The code seems to be correct, and all tests are passing, but I get the feeling that I'm reinventing the wheel here.

Now the questions:

• Are there any issues with the code that I should be aware of? (besides from what I already said)
• Are my tests sufficient?
• Any suggestions regarding performance?
• Are there any easier ways to achieve same result?

Answer 1

• Are there any issues with the code that I should be aware of? (besides from what I already said)

If you haven't, maybe read Everything you never wanted to know about file locking; I guess the takeaway is that you should make sure that you're actually getting what you want with the Python fcntl module.

The code looks good to me in general, apart from the bad error handling.

When fcntl.flock throws, the file descriptor from os.open isn't closed. This is generally bad and can bite you in the future.

You don't have to care about unlocking as that's done then closing the file descriptor anyway.

And another issue you missed is that the yield has to be wrapped in a try/catch in order for the cleanup to run, c.f. contextmanager.

In summary it should look somewhat like this:

@contextmanager
def locked_open(filename, mode=M_READ, blocking=True):
    open_mode, flock_flags, mode_str = MODES[mode]
    flock_flags = flock_flags | BLOCKING_FLAGS[blocking]
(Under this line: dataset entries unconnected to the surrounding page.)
First-principles data

r2SCAN gives a neutral tantalum-on-tungsten antisite defect (Ta_W) in orthorhombic C4 Ta2 Ti1 W1 (Cmmm) (32-atom cell, from the pure elements) a formation enthalpy of -1.7 eV. HISS predicts that a neutral missing sulfur atom (v_S) in orthorhombic Rb2 S4 Zn3 (Ibam) (36-atom cell) has a theoretical widest DOS gap near the Fermi level EF of 3.500 eV and a theoretical energy gap between occupied and unoccupied states of 3.500 eV. PBEsol+DMFT predicts that a neutral missing aluminum atom (v_Al) in cubic Al1 Co1 Mn1 Pt1 (F-43m) (32-atom cell) has a largest long-lived d-shell local moment in the paramagnetic state of 3.775 μ_B and a largest instantaneous d-shell moment m_inst of 3.899 μ_B. HISS predicts that bismuth substituting for antimony (Bi_Sb) (5-fold site) in tetragonal La2 Rh4 Sb3 Zr1 (P-4m2) (1 in 9) has a DOS within ~0.4 eV of EF of 0.432 states/eV per atom. r2SCAN+rVV10 predicts that KMnCO3F (P-6c2) (remark: not the ground state) has a largest local magnetic moment (spin contribution) of 4.357 μ_B. r2SCAN+SOC gives monoclinic N12 Nb3 Ta5 (Pm) (remark: doubtful: it includes the strain energy of another functional's geometry) a formation energy per atom of -1.2 eV per atom. r2SCAN+rVV10 predicts that lead substituting for aluminum (Pb_Al) (site 1 of 2) in monoclinic Al4 O7 Sr1 (C2/c) (1 in 16) has a net μ_spin per cell of 1 μ_B and a largest local magnetic moment (spin contribution) of 0.257 μ_B. LDA gives silicon substituting for ruthenium (Si_Ru) in tetragonal Al3 Ru2 (I4/mmm) (1 in 10) (remark: doubtful: it includes the strain energy of another functional's geometry) an energy of substitution of 2.1 eV. r2SCAN gives Ga2Al3P4Sb (Imm2) a length of lattice vector a of 3.963 angstrom, a unit-cell parameter b of 3.963 angstrom and a lattice constant c of 28.01 angstrom. PET-OMat-S (machine-learned potential) predicts that the (100) facet of tetragonal Cl1 Pr1 Te1 (P4/nmm) (4.4 Å film) has a surface formation energy of 0.2 J/m². HSE06 predicts that a neutral P vacancy in YRh5SnP2 (P4/mmm) (36-atom cell, from the pure elements) (remark: doubtful: it includes the strain energy of another functional's geometry) has a formation enthalpy of 4.5 eV. HSE06 predicts that a two-dimensional crystal of monoclinic Mo1 S1 Se3 W1 (P2_1/m) (1 layer) has a theoretical Eg^dir of 2.037 eV. r2SCAN gives the (11-20) facet of rhombohedral Ni3 Pt1 Sc4 (R-3m) (4.5 Å film) a surface formation energy of 1.3 J/m². PBEsol predicts that a slab model of the (10-10) surface of Al1 Co3 Sc2 (about 9 Å thick (on the ordered crystal's own axes)) has a DOS within ~0.2 eV of EF of 1.215 states/eV per atom, a DOS spin polarization near EF of -17.48 % and a largest local magnetic moment (spin contribution) of 0.939 μ_B. r2SCAN+rVV10 predicts that the (11-20) facet of trigonal F6 Ga1 Ni1 Tl1 (P312) (5.2 Å film) has a net magnetic moment μ of 0.2 Bohr magnetons per atom. PET-MAD-S 1.6 (machine-learned potential) gives the (110) surface of TiWB2 (Amm2) (4.4 Å film) a surface formation energy of 3.4 J/m². HSE06 gives tetragonal Cl4 La3 Nd1 Te4 (I4mm) a largest local magnetic moment (spin contribution) of 2.851 μ_B. PET-OMat-S (machine-learned potential) gives a neutral nitrogen interstitial defect (N_i) in trigonal H3 Np1 (P-3m1) (48-atom cell, H-rich) a formation enthalpy of -2.0 eV. MS1 predicts that the (101) facet of tetragonal Ag2 Cu3 (P4/mmm) (8.3 Å film) (remark: doubtful) has a DOS within ~0.2 eV of EF of 0.333 states/eV per atom. r2SCAN gives A15 Nb3Te a DOS within ~0.4 eV of EF of 0.485 states/eV per atom, a modulus of rigidity (Hill average) of 93.56 GPa, a Hill-averaged Young's modulus of 238.3 GPa, a C11 of 322.4 GPa, a C12 of 102.1 GPa and a C44 of 83.88 GPa. MACE-MPA-0 (machine-learned potential) predicts that orthorhombic Dy1 Ni1 Si2 (Cmcm) (remark: not the ground state) has an average volume per atom of 16 A^3/atom. LDA predicts that arsenic substituting for sulfur (As_S) in orthorhombic H1 K1 S1 (Cmcm) (1 in 8) has a net μ_spin per cell of 1 μ_B and a largest local magnetic moment (spin contribution) of 0.681 μ_B. HSE06 predicts that B substituting for C in Hf2ZrC2 (R-3m) (1 in 14) has a DOS within ~0.4 eV of EF of 0.380 states/eV per atom. optB86b-vdW predicts that MnCo2Ge (Fm-3m) has a DOS within ~0.4 eV of EF of 0.409 states/eV per atom and a largest local magnetic moment (spin contribution) of 2.983 μ_B. Experiment gives it an ordered moment of 3.61 μB (for Mn, spin moment, neutron scattering).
Computed values

Within r²SCAN+U, Na2MgMn2O6 (space group R-3, no. 148) is found to have an average manganese spin moment with its induced spin polarisation included of 3 Bohr magnetons.

NdPdAs (space group P63/mmc) was studied in r2SCAN, where its CIELAB lightness L* equals 75, its a* equals 0.00, its CIE 1976 b* coordinate equals 12 and its CIELAB chroma C* equals 12.

Pt2TiS6 (space group C2/m, no. 12) was studied in r²SCAN+rVV10, where its average Bader volume per Pt atom equals 15.5 Å^3, its average Bader volume per Ti atom equals 8.7 Å^3 and its average Bader volume per S atom equals 23.1 Å^3.

Within HSE06, Mn4AuS8 (space group F-43m, no. 216) is found to have a calculated bandgap energy of 0.00 eV.

Na3CeBr6 (space group C2) was studied in r²SCAN+U, where its Ce 5d orbital occupancy per atom equals 1.6, its Ce 4f orbital occupancy per atom equals 1.2, its centroid of the occupied Ce 4f PDOS (E_VBM = 0) equals -0.18 eV, its Br 4p orbital occupancy per atom equals 5.5 and its centroid of the occupied Br 4p PDOS (E_VBM = 0) equals -2.30 eV.

Within r2SCAN, Nb4Fe4Si7 (space group I4/mmm, no. 139) is found to have an unscreened plasma frequency of 2.15 eV, a root-mean-square Fermi velocity of 2.16 ×10⁵ m/s, a product of electrical resistivity ρ and carrier mean free path λ of 25.3 ×10⁻¹⁶ Ω m², a minimum plasma energy ħω_p of 2.04 eV, a ħω_p (max) of 2.36 eV and a ρλ product along the best axis of 22.6 ×10⁻¹⁶ Ω m².

Within r²SCAN+rVV10, La2ZrTe5 (space group Pnma, no. 62) is found to have a shortest Zr–Te distance of 2.90 Å and a shortest La–Te distance of 3.25 Å.

K2NiPuO6 (space group I4/mmm, no. 139) was studied in r²SCAN+U, where its cell volume per atom equals 12.9 A^3/atom.

Within r²SCAN+rVV10, KCuCl4 (space group P21/c) is found to have an electron effective mass at 5° from the normal to the bc plane of 3.5 m₀, an electron effective mass along [010] of 12 m₀ and an electron m* at 5° relative to the c axis of 16 m₀.

Within r2SCAN, Ba2Pu2O7 (space group Imma) is found to have a convex hull distance ΔE_hull of 8 meV/atom, an E_coh of 5.95 eV/atom, a ρ_calc of 7.80 g/cm³ and an E_form (SOC) of -3.242 eV/atom.

TaNb2W (space group Fm-3m, no. 225) was studied in r2SCAN, where its density of states at the Fermi level with spin-orbit coupling equals 1.04 per eV per atom and its cohesive energy per atom with spin-orbit coupling (SOC) equals 6.96 eV/atom.

Ba4Nb2TcO12 (space group R3m, no. 160) was studied in r2SCAN, where its V_zz at the Tc nucleus equals -11.9 ×10²¹ V/m², its asymmetry parameter of the electric field gradient at Tc equals 0.00, its absolute value of the nuclear quadrupole coupling constant of technetium equals 37.0 MHz and its highest NQR transition frequency for Tc equals 6.17 MHz.

Within r2SCAN, Zn2GeF6 (space group P-31m, no. 162) is found to have a modulus of rigidity of 26.4 GPa, a Young's modulus of elasticity of 71.9 GPa, a Poisson's ratio of 0.36, a ρ_calc of 4.58 g/cm³, a bulk modulus of elasticity of 81.7 GPa and a universal anisotropy factor A_U of 0.77.

Within r2SCAN, FePt14Ga (space group Amm2) is found to have a total magnetic moment per atom of 0.00 μB/atom.

Within r2SCAN, KPbO2 (space group P-1) is found to have a K 3p orbital occupancy per atom of 6.0, a centroid of the occupied K 3p PDOS (E_VBM = 0) of -12.41 eV, a Pb 6s orbital occupancy per atom of 1.3, a centroid of the occupied Pb 6s PDOS (E_VBM = 0) of -6.42 eV, a Pb 6p orbital occupancy per atom of 1.1 and a centroid of the occupied Pb 6p PDOS (E_VBM = 0) of -2.61 eV.

Within r²SCAN+rVV10 shifted to the HSE06 gap, KLiPuCl6 (space group P-31c, no. 163) is found to have an optical absorption edge at 1 μm⁻¹ (direct transitions only) of 3.47 eV, a calculated offset of the absorption onset above the band gap of 0.49 eV, an optical absorption edge at 10 μm⁻¹ (direct transitions only) of 4.13 eV, a direct-transition absorption coefficient α(589 nm) of 0.00 per μm and an ideal solar cell efficiency for a 0.5 μm thick absorber with direct absorption only of 1.8 %.

Within r2SCAN, CaBiRuO6 (space group P-31c, no. 163) is found to have an in-plane (ab) hole effective mass of 2.1 m₀ and a hole effective mass along [001] of 12 m₀.

NiSe3O9 (space group Cc) was studied in r²SCAN+U, where its calculated bandgap energy equals 3.07 eV.

Within r2SCAN, Sc6SiAs2Te3 (space group C2/m, no. 12) is found to have an ε″ (interband, 3 eV) of 10 and an ε″ (interband, 5 eV) of 8.6.

LaMo6Se4S4 (space group P1, no. 1) was studied in r2SCAN, where its DOS at E_F equals 0.52 per eV per atom.

Within r2SCAN, TiTa3Nb4 (space group P4/mmm, no. 123) is found to have a logarithmic volume derivative of the magnetic moment of 11.1 and a bulk modulus of elasticity of 169 GPa.

Hf4InC2Bi (space group P-6m2, no. 187) was studied in r2SCAN, where its ε′(633 nm) equals -0.94 and its dielectric loss factor ε″ at 633 nm wavelength equals 15.

Ti2V4Fe3C3 (space group C2/c, no. 15) was studied in r2SCAN, where its Ti 3d orbital occupancy per atom equals 2.8, its Ti 3d-band center vs. E_F (occupied states) equals -2.31 eV, its V 3d orbital occupancy per atom equals 3.9, its V 3d-band center vs. E_F (occupied states) equals -2.65 eV, its Fe 3d orbital occupancy per atom equals 6.7 and its Fe 3d-band center vs. E_F (occupied states) equals -2.59 eV.

Na4CrRh3S8 (space group R-3m, no. 166) was studied in r2SCAN, where its in-plane (ab) hole effective mass equals 3.6 m₀ and its hole effective mass along [001] equals 2.4 m₀.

    fd = os.open(filename, open_mode)
    try:
        fcntl.flock(fd, flock_flags)
        fileobj = os.fdopen(fd, mode_str)

        try:
            yield fileobj
        finally:
            fileobj.flush()
            os.fdatasync(fd)
    finally:
        os.close(fd)

• Are my tests sufficient?

You didn't actually test the interaction between multiple threads and processes. Since you're only locking a file descriptor once this will work as it is though.

• Any suggestions regarding performance?
• Are there any easier ways to achieve same result?

You'd have to measure that, but since you're using this from a single application only, using in- and shared-memory locks (from multiprocessing) could be a faster alternative instead of going through the filesystem. But it's way more effort on your end with all three access modes as you wrote them here and with multiple processes you'd easily run into more failure modes - I doubt it's worth it. That said, if you can get away with less features for locking, then you could still investigate it.